After analyese on the scaling property and the distribution of generation capacities in a grid, one proceeds further by looking into the correlation between the generation capacities and other topology metrics.

One first normalize the generation capacity and nodal degree by their maximum as

\[\begin{split}\bar{P}_{g_n}^\max & = P_{g_n}^\max / \max_i P_{g_i}^\max \in [0,1] \\ \bar{k}_n & = k_n / \max_i k_i \in [0,1]\end{split}\]

From a number of realistic grids, it shows there exists a correlation between these two values with a Pearson coefficient of

\[\rho(\bar{P}_{g_n}^\max, \bar{k}_n) \in [0.25, 0.5];\]

and most data points lie in the region of

\[\bar{P}_{g_n}^\max \in [0, 0.2] \quad \bar{k}_n \in [0, 0.5]\]

with few \(\bar{P}_{g_n}^\max \geq 0.6\).

Now we consider a 2D space of points \((\bar{P}_{g_n}^\max, \bar{k}_n)\), and calculate the empirical 2D PDF of the normalized variables in the set \(A\)

:: Work order ::
In the text on generation capacities in power grids, what range does the Pearson coefficient between normalized generation capacity and normalized nodal degree fall in?

:: Entries shown ::
Q: What does DFT (r2SCAN) give for the rhombohedral YNiAl4Ge2 (11-20) surface (R-3m, no. 166) (10.2 Å thick film)?
A: The DOS near E_F (about ±0.2 eV) is 0.257 states/eV per atom.

As measured, MgTi2O5 (Cmcm) has a = 3.739, b = 9.719, c = 10.016 Å (powder XRD, on the paper's own axes).
Q: What does DFT (r2SCAN) give for karrooite (MgTi2O5) (Cmcm, no. 63)?
A: The lattice parameter a is 3.729 Å, the unit cell dimension b is 9.724 Å and the lattice parameter c is 10.02 Å.

Task: estimate the hybrid DFT (HSE06) result for monoclinic CdHg2STe2 (Cm, no. 8).
Answer: computed largest eigenvalue gap in the neighborhood of the Fermi level 0.616 eV and computed HOMO-LUMO gap 0.616 eV

Task: estimate the DFT (r2SCAN) result for substitutional Mn on the Fe site (MnFe) (next to 9 Ni and 3 Pd) in monoclinic Fe3CoPd2Ni6 (Pm, no. 6) (substituted fraction x = 1/6).
Answer: DOS near E_F (about ±0.4 eV) 0.547 states/eV per atom, spin polarization near E_F -46.90 %, net magnetic moment of the simulation cell (spin only) 32.85 μB and largest local magnetic moment (spin contribution) 3.775 μB

Task: estimate the SCAN+rVV10 result for monoclinic ordered Ga0.75Al0.25As0.5Sb0.5 (Pm, no. 6).
Answer: computed HOMO-LUMO gap 0.000 eV

Q: What does vdW-DF3-opt2 give for orthorhombic Zr6NbBi (Amm2, no. 38)?
A: The formation energy from the elements is -0.06 eV atom⁻¹.

Task: estimate the r²SCAN+D3(BJ) result for W2Mo3S6Se4 (Cm).
Answer: avg. interlayer spacing 6.343 Å

Task: estimate the HISS result for the orthorhombic InTaO4 (100) surface (Cmmm, no. 65) (13.5 Å thick film).
Answer: computed direct band gap 2.879 eV

Q: What does hybrid DFT (HSE06) give for the tetragonal LaCoSb2 (101) surface (P4/nmm, no. 129) (4.0 Å thick film) (remark: doubtful)?
A: The E_vac − E_F is 4.25 eV.

Q: What does hybrid DFT (HSE06) give for delta′-Ti2N?
A: The DOS near E_F (about ±0.2 eV) is 0.288 states/eV per atom.

Task: estimate the DFT-PBEsol result for the ThCr2Si2-type TbIr2Si2 (100) surface (8.1 Å thick film).
Answer: DOS near E_F (about ±0.2 eV) 1.803 states/eV per atom, spin polarization near E_F -65.85 % and largest local magnetic moment (spin contribution) 5.869 μB

Task: estimate the hybrid DFT (HSE06) result for the monoclinic Y3Sc7 (010) surface (C2/m, no. 12) (4.7 Å thick film).
Answer: computed bandgap energy 0.00 eV

Q: What does BEEF-vdW give for substitutional Zn on the Mg site (ZnMg) (site 1 of 2) in tetragonal Mg3Pt12Au (P4/mmm, no. 123) (substituted fraction x = 1/6)?
A: The substitution energy is 1.04 eV.

Task: estimate the PET-OMat-S (machine-learned potential) result for Mg substituting for Sn (next to 2 Si and 2 Sn) in Sn4Ge3Si5 (Pm) (1 in 8).
Answer: substitution energy 0.51 eV

Task: estimate the hybrid DFT (HSE06) result for a neutral Sn-site vacancy (VSn) (site 3 of 4) in trigonal AuCu5Sn4Bi2 (P3m1, no. 156) (36-atom cell, μ_i = μ_i(pure element)) (remark: doubtful: it includes the strain energy of another functional's geometry).
Answer: defect formation enthalpy ΔH_f 1.27 eV

Task: estimate the DFT-PBEsol result for the orthorhombic MnNi5Zn6 (001) surface (Immm, no. 71) (5.6 Å thick film).
Answer: magnetic moment 0.30 Bohr magnetons per atom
Task: estimate the WC result for the (11-20) surface of MgPb2S2Se (P3m1) (10.1 Å thick film) (remark: doubtful: it includes the strain energy of another functional's geometry).
Answer: specific surface energy 0.65 J/m^2

Q: What does Stillinger-Weber (force field) give for the (10-10) surface of Cd2ZnSe3 (P31m) (6.3 Å thick film)?
A: The specific surface energy is 0.83 J/m^2.

Task: estimate the HSE06 hybrid DFT result for Ga3AlAs3Sb (R3m).
Answer: formation energy -0.42 eV/atom

Task: estimate the DFT (PBEsol) result for the (110) surface of Mn3Fe4Co2Ni (Pmmm) (8.0 Å thick film) (remark: doubtful).
Answer: WF 5.11 eV

Task: estimate the HSE06 hybrid DFT result for the (100) surface of IrBiS (Pca21) (12.3 Å thick film).
Answer: computed smallest direct gap 0.777 eV

Q: What does r2SCAN meta-GGA give for Ca2Pd2Ge (C2/c)?
A: The formation energy is -0.80 eV/atom.

Task: estimate the r2SCAN meta-GGA result for the (100) surface of CaNiPN (P4/nmm) (5.4 Å thick film).
Answer: nearest-neighbor distance averaged over all atoms 1.929 Å, distance between the top and bottom atomic planes of the slab 3.787 Å and minimum interatomic distance 1.602 Å

Measurements on undoped GeO2 (rutile, P42/mnm) find a band gap of 4.6 eV (single crystal, spectroscopic ellipsometry).
Task: estimate the r2SCAN meta-GGA result for Ge-site Ru in α-PbO2-type germanium oxide (on 1 of 8 sublattice sites).
Answer: computed widest band gap in the vicinity of the Fermi level 0.477 eV and computed energy gap between occupied and unoccupied states 0.477 eV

:: Answer to this problem ::
It falls between 0.25 and 0.5.